You're reading: Ukraine protests Moscow mayor’s anti-Ukrainian outburst

Last Friday, Ukraine’s Foreign Ministry called in the Russian Ambassador to Ukraine, Yuri Dubinin, to officially protest the remarks made by Moscow’s Mayor Yuri Luzhkov in Sevastopol last Wednesday as ‘an intrusion into Ukraine’s internal affairs and disrespect for its sovereignty’. Deputy Foreign Minister Oleksandr Chaly told the Russian ambassador that Luzhkov ‘once again has made statements containing unfriendly attacks on Ukraine’.

The Moscow mayor on a visit to the Russian Navy in Sevastopol to open up a school for 1,200 children of servicemen with the Russian Black Sea Fleet, attacked the Ukrainian government for pursuing a policy of forced ‘Ukrainianization’ of Sevastopol, which he called a Russian city that should be returned to Russia.

Speaking to an audience of over 2,000 people and rows of Russian sailors, Luzhkov said that this year the Moscow government would complete 120 apartments in Sevastopol for Russian Black Sea Fleet personnel.

Due to shortage of money from Russia’s government, the ships of the Russian Black Sea Fleet are also patronized under ‘adoption schemes’ by Moscow and other Russian cities. Luzhkov said unashamedly this aid was given so that the Russian Black Sea Fleet would keep alive the hope that Sevastopol would one day ‘come back to Russia’.

Luzhkov, who has aspirations to become the next president of Russia, has regularly visited the Russian Black Sea Navy in Sevastopol and made similar remarks. Despite this, the Ukrainian government had not declared him a persona-non-grata. Instead, in 1996, it banned his advisor, Konstantin Zatulin, from entering Crimea for five years for expressing the same views as his boss on Sevastopol.

Last week, Zatulin was stopped by the Ukrainian authorities from joining his boss in Sevastopol. He attempted to sneak into Crimea by taking a ferry from Russia to Kerch, but was apprehended by the Ukrainian authorities and sent back to Russia.

Despite Luzhkov’s undiplomatic remarks, on the same day the leaders of Crimea, the speaker of Crimea’s parliament, Leonid Hrach, and its Prime Minister, Serhy Kunitsyn, welcomed Luzhkov in Simferopol and signed a number of bi-lateral economic agreements. Also an agreement was signed to further Russianize Crimea with Russian TV and radio broadcasts to the peninsula, and to open a branch of Moscow University in Simferopol.

The Moscow mayor told journalists that the agreement will ‘gradually restore theeconomic, cultural and human relations between the two independent economicentities that existed in Soviet times.’

Prime Minister Kunitsyn said the agreement was a ‘serious psychological breakthrough in relations between the Moscow and Crimean governments’. Hrach made the curious remark that ‘the agreement will make it possible to resolve a lot of problems for the autonomy (of Crimea)’. He added that the agreement was a step towards ‘prosperity in unity’.

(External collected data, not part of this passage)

Relaxed structures: P6/mmm SrPd5(10-10) on I-42d CdSnP2(110)

4 cells of SrPd5(10-10) on 2 of CdSnP2(110), with [1-21-3] along [1-11]; the film is strained by +2.9% and −0.7% in the plane and −0.9% along its normal. The learned potential PET-MAD placed the film on the substrate, for up to three pairs of terminations. DFT then relaxed up to 6 Å on each side of the interface, with the rest of the substrate held and the rest of the film rigid, and the same atoms of each slab alone.

The interface (22 Cd, 44 P, 60 Pd, 22 Sn and 12 Sr atoms), relaxed in r2SCAN+rVV10:
160
Lattice="7.1345 0 0 2.6616 13.5499 0 0 0 48" pbc="T T F"
P 2.388 6.079 6.603
P 7.286 12.854 6.603
P 6.999 2.598 6.877
P 4.763 9.373 6.877
Sn 6.722 0.167 7.401
Cd 2.161 3.69 7.378
Sn 4.486 6.942 7.401
Cd 7.059 10.465 7.378
Cd 1.385 6.757 8.914
Cd 6.283 13.532 8.914
Sn 5.98 3.425 9.03
P 6.081 5.945 9.025
Sn 3.744 10.2 9.03
P 3.844 12.72 9.025
P 3.621 2.551 9.112
P 8.519 9.326 9.112
P 7.174 2.584 11.107
P 2.462 5.911 11.139
P 4.938 9.359 11.107
P 7.361 12.686 11.139
Cd 7.121 0.014 11.173
Sn 2.427 3.386 11.162
Cd 4.885 6.789 11.173
Sn 7.325 10.161 11.162
Sn 3.567 0 13.231
P 3.601 2.514 13.198
Cd 6.016 3.388 13.231
Sn 1.331 6.775 13.231
P 8.499 9.289 13.198
Cd 3.78 10.162 13.231
P 6.089 5.955 13.264
P 3.852 12.73 13.264
Sn 0 0 15.321
Cd 2.449 3.388 15.321
P 2.521 5.955 15.288
Sn 4.898 6.775 15.321
Cd 7.347 10.162 15.321
P 7.42 12.73 15.288
P 7.168 2.514 15.354
P 4.932 9.289 15.354
Cd 3.567 0 17.411
P 3.64 2.567 17.444
Sn 6.016 3.388 17.411
P 6.05 5.902 17.378
Cd 1.331 6.775 17.411
P 8.538 9.342 17.444
Sn 3.78 10.162 17.411
P 3.814 12.676 17.378
Cd 0 0 19.501
P 7.207 2.567 19.468
Sn 2.449 3.388 19.501
P 2.483 5.902 19.534
Cd 4.898 6.775 19.501
P 4.971 9.342 19.468
Sn 7.347 10.162 19.501
P 7.381 12.676 19.534
Sn 3.567 0 21.591
P 3.601 2.514 21.558
Cd 6.016 3.388 21.591
P 6.089 5.955 21.624
Sn 1.331 6.775 21.591
P 8.499 9.289 21.558
Cd 3.78 10.162 21.591
P 3.852 12.73 21.624
Sn 7.12 0.148 23.576
P 7.444 12.735 23.627
P 2.473 5.903 23.678
Sn 4.854 6.738 23.683
P 5.024 9.267 23.654
Cd 7.413 10.178 23.698
P 7.151 2.639 23.804
Cd 2.498 3.271 23.758
Cd 3.53 0.105 25.643
Cd 8.328 6.965 25.614
Sn 3.851 10.255 25.622
P 3.776 12.789 25.594
P 5.91 6.006 25.83
P 3.822 2.633 25.938
P 8.634 9.505 25.854
Sn 6.262 3.454 26.134
Cd 9.097 13.422 27.259
Sn 1.934 3.373 27.53
Cd 4.643 6.5 28.049
P 4.919 10.008 27.96
Pd 4.206 1.206 28.078
P 8.133 6.788 28.208
Sn 8.415 10.284 28.305
Pd 6.485 8.506 28.737
P 6.018 2.557 28.776
P 5.176 13.342 28.817
Pd 3.455 11.77 28.893
Pd 2.438 5.32 29.162
Pd 0.615 1.033 29.459
Pd 6.162 11.282 29.457
Pd 4.854 4.229 29.795
Pd 8.194 12.968 29.779
Pd 2.746 2.68 29.919
Pd 6.824 6.068 29.88
Pd 1.812 7.909 29.946
Pd 4.008 9.278 29.869
Pd 7.357 3.511 30.442
Pd 4.312 6.771 30.753
Pd 3.086 0.192 30.917
Pd 8.759 10.453 30.857
Sr 6.503 8.614 32.125
Sr 5.299 1.842 32.16
Pd 1.524 1.873 32.195
Pd 5.887 5.115 32.188
Pd 2.977 8.59 32.239
Sr 3.665 12.011 32.231
Pd 7.156 11.988 32.198
Sr 2.231 5.193 32.282
Pd 3.091 0.171 33.724
Pd 4.435 6.894 33.675
Pd 8.623 10.292 33.695
Pd 7.29 3.51 33.809
Pd 0.561 0.979 34.513
Pd 2.676 2.673 34.511
Pd 4.793 4.367 34.513
Pd 6.909 6.061 34.511
Pd 1.892 7.754 34.513
Pd 4.007 9.448 34.511
Pd 6.124 11.142 34.513
Pd 8.24 12.836 34.511
Pd 5.184 1.827 35.285
Pd 2.282 5.214 35.285
Pd 6.515 8.601 35.285
Pd 3.613 11.989 35.285
Sr 3.066 0.139 36.802
Pd 6.635 0.133 36.809
Pd 3.734 3.52 36.809
Sr 7.299 3.526 36.802
Sr 4.397 6.914 36.802
Pd 7.966 6.908 36.809
Pd 5.064 10.295 36.809
Sr 8.63 10.301 36.802
Pd 5.186 1.826 38.301
Pd 2.284 5.213 38.301
Pd 6.517 8.601 38.301
Pd 3.615 11.988 38.301
Pd 0.557 0.978 39.118
Pd 2.678 2.673 39.115
Pd 4.79 4.365 39.118
Pd 6.91 6.061 39.115
Pd 1.888 7.753 39.118
Pd 4.008 9.448 39.115
Pd 6.121 11.14 39.118
Pd 8.241 12.835 39.115
Pd 3.071 0.134 39.885
Pd 7.303 3.521 39.885
Pd 4.401 6.908 39.885
Pd 8.634 10.296 39.885
Sr 5.186 1.831 41.269
Sr 2.285 5.219 41.269
Sr 6.517 8.606 41.269
Sr 3.615 11.994 41.269
Pd 1.619 1.827 41.416
Pd 5.852 5.215 41.416
Pd 2.95 8.602 41.416
Pd 7.183 11.99 41.416

The strained slab of P6/mmm SrPd5(10-10) alone (60 Pd and 12 Sr atoms), relaxed in r2SCAN+rVV10:
72
Lattice="7.1345 0 0 2.6616 13.5499 0 0 0 25.6" pbc="T T F"
Pd 5.181 1.803 6.811
Pd 2.28 5.189 6.812
Pd 6.514 8.577 6.811
Pd 3.609 11.965 6.813
Pd 0.535 0.945 7.357
Pd 2.692 2.66 7.356
Pd 4.769 4.332 7.358
Pd 6.924 6.048 7.355
Pd 1.868 7.719 7.357
Pd 4.023 9.434 7.354
Pd 6.099 11.107 7.357
Pd 8.254 12.823 7.356
Pd 8.629 10.272 7.948
Pd 3.064 0.108 7.951
Pd 7.298 3.496 7.954
Pd 4.396 6.883 7.956
Pd 1.615 1.803 9.625
Pd 5.848 5.191 9.626
Pd 2.945 8.58 9.625
Pd 7.179 11.966 9.625
Sr 5.179 1.807 9.665
Sr 2.273 5.199 9.666
Sr 6.513 8.582 9.666
Sr 3.612 11.966 9.666
Pd 3.066 0.111 11.162
Pd 7.299 3.498 11.162
Pd 4.397 6.886 11.16
Pd 8.63 10.274 11.163
Pd 0.558 0.958 11.925
Pd 2.673 2.652 11.923
Pd 4.791 4.346 11.925
Pd 6.906 6.04 11.923
Pd 1.889 7.733 11.925
Pd 4.004 9.427 11.923
Pd 6.122 11.121 11.925
Pd 8.237 12.815 11.923
Pd 5.182 1.806 12.697
Pd 2.28 5.193 12.697
Pd 6.512 8.581 12.697
Pd 3.611 11.968 12.697
Sr 3.063 0.118 14.213
Pd 6.633 0.112 14.22
Pd 3.731 3.499 14.22
Sr 7.296 3.506 14.213
Sr 4.394 6.893 14.213
Pd 7.964 6.887 14.22
Pd 5.062 10.274 14.22
Sr 8.627 10.28 14.213
Pd 5.183 1.805 15.713
Pd 2.281 5.193 15.713
Pd 6.514 8.58 15.713
Pd 3.612 11.967 15.713
Pd 0.555 0.957 16.53
Pd 2.675 2.652 16.526
Pd 4.787 4.344 16.53
Pd 6.907 6.04 16.526
Pd 1.885 7.732 16.53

Despite welcoming Luzhkov, Hrach has pretensions to become the president of Ukraine. As a member of the Communist Party of Ukraine, he has announced his ambitions to replace the present Communist leader Petro Symonenko. The newspaper Den on August 26 quoted Hrach as saying: ‘If I remain in the post of the autonomous republic’s Supreme Council [parliament] chairman, I will run for the presidency after 2000,’ the leader of the Crimean Communists said. ‘If I am forced to go, then I, as the first secretary of the [Crimean] republic’s Communist Party committee, will be compelled to put forward my candidacy for the post of president of Ukraine in the elections of 1999.’

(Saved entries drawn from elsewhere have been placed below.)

Ga 8.433 5.266 13.236
Ga 8.489 10.934 13.184
As 1.332 3.75 14.448
As 1.403 9.46 14.412
As 9.902 1.066 14.545
As 4.256 1.159 14.468
As 4.286 6.776 14.497
As 9.903 6.662 14.65
As 7.028 9.498 14.579
As 7.027 3.858 14.709
Ga 0.19 11.041 15.795
Ga 2.826 8.151 15.914
Ga 5.631 11.055 15.865
Ga 2.804 2.49 15.971
Ga 11.197 4.982 15.97
Ga 8.533 2.421 16.141
Ga 5.487 5.302 16.055
Ga 8.433 8.082 16.06
As 1.902 6.049 17.003
As 9.957 9.71 17.073
As 3.687 10.174 17.156
As 1.854 0.611 17.371
As 3.679 4.333 17.439
As 7.055 0.872 17.47
As 7.046 6.648 17.535
As 10.117 3.557 17.579
H 5.96 1.908 17.666
H 1.45 6.317 18.421
F 7.212 3.61 18.729
Al 8.523 5.031 18.784
Al 10.058 9.879 19.45
Al 4.26 10.303 19.511
O 9.719 6.1 19.666
Al 6.394 7.429 19.725
O 10.917 8.354 19.937
O 5.075 8.772 20.022
O 8.436 10.207 20.034
O 5.321 0.34 20.086
O 2.244 7.527 20.231
O 2.588 10.35 20.177
Al 7.303 0.187 20.282
O 2.713 2.001 20.259
Al 1.483 0.602 20.444
O 5.378 3.289 20.443
Al 1.208 9.103 20.393
O 0.083 10.682 20.388
O 8.286 1.68 20.494
O 5.128 6.296 20.453
Al 4.421 1.822 20.602
O 0.27 1.989 20.601
Al 7.201 3.167 20.558
O 8.193 4.57 20.596
O 0.374 4.67 20.633
Al 3.949 7.591 20.71
O 2.845 4.719 20.808
Al 1.56 5.947 20.799
O 7.756 7.809 20.767
Al 1.538 3.3 20.939
Al 9.6 7.433 20.872
Al 9.931 4.826 21.018
Al 4.586 4.739 21.151
Al 9.99 1.724 21.285
Al 7.876 9.257 21.873
O 9.806 3.295 22.13
O 9.613 8.96 22.105
O 7.234 10.948 22.08
O 9.858 6.173 22.203
O 1.069 9.088 22.167
O 1.767 0.631 22.301
O 4.363 1.725 22.366
O 3.772 7.749 22.445
Al 10.939 10.158 22.396
O 10.152 0.436 22.478
O 6.987 2.864 22.484
O 1.357 6.4 22.52
O 1.503 3.469 22.891
O 4.851 4.576 22.864
O 4.152 10.267 22.943
Al 3.403 0.408 23.047
Al 2.079 7.95 23.025
O 6.69 8.552 23.164
Al 8.518 3.108 23.324
Al 4.948 8.835 23.271
Al 5.464 2.652 23.398
Al 1.347 1.829 23.576
Al 7.512 0.281 23.715
Al 1.321 5.083 23.705
Al 9.548 5.974 23.901
O 8.63 1.605 24.195
O 11.195 10.361 24.196
O 8.47 4.551 24.312
O 6.004 0.938 24.351
Al 10.034 0.461 24.511
O 2.732 1.147 24.515
O 8.753 7.433 24.458
O 8.647 10.459 24.538
O -0.03 1.824 24.616
Al 4.614 5.079 24.594
O 2.768 5.626 24.6
O 11.108 5.388 24.655
O 2.065 8.526 24.678
Al 6.754 7.688 24.822
O 4.993 3.339 24.935
O 4.938 8.263 24.94
O 6.287 5.962 25.035
Al 9.117 8.939 25.333
Al 0.778 9.559 25.408
Al 7.505 4.895 25.808
Al 3.496 9.012 25.811
Al 5.618 0.374 25.984
O 4.245 10.609 25.958
Al 2.854 0.564 26.199
O 7.576 8.556 26.265
O 10.727 8.778 26.292
Al -0.016 2.003 26.39
Al 2.742 6.035 26.386
O 1.9 10.377 26.424
O 10.295 0.542 26.507
O 4.159 5.04 26.491
Al 10.832 5.13 26.476
O 8.996 5.621 26.589
Al 4.751 3.389 26.711
O 4.469 1.529 26.834
O 1.707 1.895 26.829
O 6.987 0.07 26.932
O 10.623 3.482 26.979
O 6.574 3.841 26.955
O 1.145 5.62 26.968
O 3.176 7.689 26.967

Kunitsyn, the Prime Minister of Crimea, is a close ally and appointee of President Kuchma. It seems that this close connection to the President does not keep Kunitsyn from working with Luzhkov who many accuse of attempting to provoke a war between Ukraine and Russia.

In the statement issued by Ukraine’s Ministry of Affairs, there is no mention of banning Luzhkov from making any more visits to Ukraine.

Luzhkov’s remarks could ignite the power keg which is Sevastopol. Home to two Black Sea navies, Ukraine’s and Russia’s, it is an armed camp. Russian sailors and their children, instead of being told they are guests in Ukraine, are being told that Sevastopol belongs to Russia. Meanwhile Ukrainian armed forces are told that Sevastopol and the Crimea is an integral part of Ukraine and have sworn an oath to protect its borders.